Our alcohol free take on the classic Mai Tai uses a blend of Caleño Light & Zesty and Dark & Spicy Tropical Non-Alcoholic Spirits, Lyre’s Orange Sec, orgeat, pineapple juice and lime juice.

Ingredients

75ml Caleño Blend (1:1 Caleño Dark & Spicy and Caleño Light & Zesty)

20ml Lyre’s Orange Sec

25ml Orgeat

25ml Lime Juice/1 Lime

20ml Pineapple Juice

Orange Slice and Mint Sprig to Garnish

Times:

Prep: 2 Minutes

Make: 30 Seconds

Total: 2 Minutes and 30 Seconds

Calories:

166 calories

Allergens:

Servings:

Serves 1

Method

Using your jigger to measure, add the Caleño blend, Lyre’s Orange Sec, pineapple juice and orgeat to your Boston glass or shaker

Using your elbow press, squeeze 25ml or the juice of one lime and add to shaker

Fill with cubed ice and seal

Shake vigorously for 10-15 seconds

Serve with dirty ice (ice from shaker) in a hurricane glass or tiki mug

Garnish with orange slice and mint sprig

Serve and enjoy

Equipment

Shaker
Jigger/Measure
Hawthorn Strainer
Elbow Press
Matches
Cubed Ice
Crushed Ice

History

The Mai Tai is a firm favourite among bartenders and cocktail drinkers alike.
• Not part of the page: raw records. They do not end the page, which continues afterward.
Simulation summary

1. ordered Na$_{0.5}$Li$_{0.5}$BC in P$\bar{3}$m1, (1,1) superlattice: PBEsol electron effective mass 0.41 mₑ
2. BaSrMgZnN in Pmmm, 3 + 3 superlattice: PBEsol formation energy -0.31 eV/atom
3. Cu₄TiGeS₆ in Cm, No. 8: PET-MAD-S 1.6 (machine-learned potential) bulk modulus B$_0$ 79 GPa
4. LaAuO$_2$ in P6$_3$/mmc: r²SCAN electron effective mass 0.49 mₑ
5. Be$_4$IrAl in F$\bar{4}$3m: LDA onset of the high-absorption region (α ≥ 10/μm) 1.517 eV, reflectivity R(λ = 589 nm) 45.34 %, refractive index at a wavelength of 589 nm 4.746, optical constant k at λ = 589 nm 1.310, refractive index at a wavelength of 193 nm 2.500, optical constant k at λ = 193 nm 2.740
6. full-Heusler Fe2TiGe in Fm-3m: HSE06 average volume per atom 11.7 A^3/atom
7. Cs2MnCdBr6 in P-6m2, 2 + 2 superlattice: PBEsol+DMFT (remark: not the ground state) largest lasting magnetic moment of any d shell in the paramagnetic regime 4.869 μ_B, highest instantaneous on-site magnetic moment of the d electrons 4.882 μ_B
8. Al2SeSBrCl in Pm, 1 + 1 superlattice: HSE06+D3 onset of the high-absorption region (α ≥ 10/μm) 5.424 eV, reflectivity R(λ = 589 nm) 11.21 %, refractive index at a wavelength of 589 nm 2.007, optical constant k at λ = 589 nm 0.000, refractive index at a wavelength of 193 nm 2.960, optical constant k at λ = 193 nm 0.799
9. BaCaO4 in Cmme, 2 + 2 superlattice: MACE-MPA-0 (machine-learned potential) formation energy -1.98 eV/atom
10. ZrTiSi in Pma2, (2,2) superlattice: PBEsol formation energy -0.66 eV/atom
11. ordered PdTe$_{0.5}$Se$_{0.5}$S in P2$_1$, (2,2) superlattice: PBEsol formation energy -0.28 eV/atom
12. Ti$_5$V in P$\bar{6}$2m: TM average DOS within approximately ±0.4 eV of the Fermi level 1.440 states/eV per atom
13. IrPb2 in Fm-3m: PET-OMAD-S (machine-learned potential) G$_H$ 19.89 GPa, E$_{Hill}$ 55.73 GPa, elastic stiffness coefficient c$_{11}$ 139.3 GPa, elastic stiffness coefficient c$_{12}$ 70.66 GPa, elastic stiffness coefficient c$_{44}$ 13.59 GPa, highest Γ-point phonon frequency of the simulation cell 104.1 cm-1
14. PdAg$_2$Au$_2$ in Pmmn, (2,2) superlattice: optB86b-vdW (remark: doubtful) average DOS within approximately ±0.4 eV of the Fermi level 0.309 states/eV per atom
15. Ti$_4$In in Immm: r²SCAN lattice parameter a 3.069 Å, b-axis lattice constant 3.935 Å, lattice constant c 14.99 Å, density ρ 5.621 g cm⁻³, mean NN distance 2.843 Å, mean separation ⟨d⟩ between titanium and its 12 closest neighbors 2.941 Å
16. Sc$_3$Ru$_2$Fe in Cmmm: r²SCAN formation energy -0.40 eV/atom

Simulation summary

compound	symmetry	method	remark	heat of formation [eV atom⁻¹]	experimental value
TaRuCoAl	P4mm	MACE-MPA-0 (machine-learned potential)	-	-0.52	-
monoclinic Au2 Fe1 O4 Sc1	C2/m	GGA-PBE	-	-1.48	-
orthorhombic Si4 V3 Zr1	Pmm2	GGA-PBE	-	-0.31	-
rhombohedral B1 Ge2 Ta1	R3m	GGA-PBE	-	0.57	-
trigonal Cr2 Mg1 O8 Si2	P-3c1	PBE+U	-	-2.66	-
ZnHfP2	R3m	GGA-PBEsol	-	-0.35	-
Ge8S3Se3Te2	Pm	LDA	doubtful: it includes the strain energy of another functional's geometry	-0.19	-
h-HfRuP	-	r²SCAN	doubtful: it includes the strain energy of another functional's geometry	-1.15	-
TaSiC2	P63mc	GGA-PBEsol	-	0.09	-
tetragonal SrF2 (strontium fluoride)	P4_2/mnm	GGA-PBE	-	-3.85	SrF2 (Fm-3m): formation enthalpy -1216.3 kJ/mol, or -4.202 eV/atom (298 K)
BiRuO3	P4mm	GGA-PBE	doubtful: it includes the strain energy of another functional's geometry	-0.68	-
rhombohedral ordered GaTe0.5Se0.5	R3m	LDA	-	-0.42	-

This classic tiki drink, like so many of its contemporaries, was invented by tiki legend Victor ‘Trader Vic’ Bergeron back in 1944. The Mai Tai was the subject of some contention, with Vic’s tiki forerunner, Donn Beach claiming to have invented the drink 11 years before, but most agree that this was in reference to his drink a Q.B Cooler which bore only a passing resemblance.

Either way, the Mai Tai went on to become Hawaii’s national drink and even featured prominently in the Elvis Presley film Blue Hawaii.

Our alcohol-free version follows the classic recipe with an added splash of pineapple juice to help lengthen it and give it a subtle, fruity finish.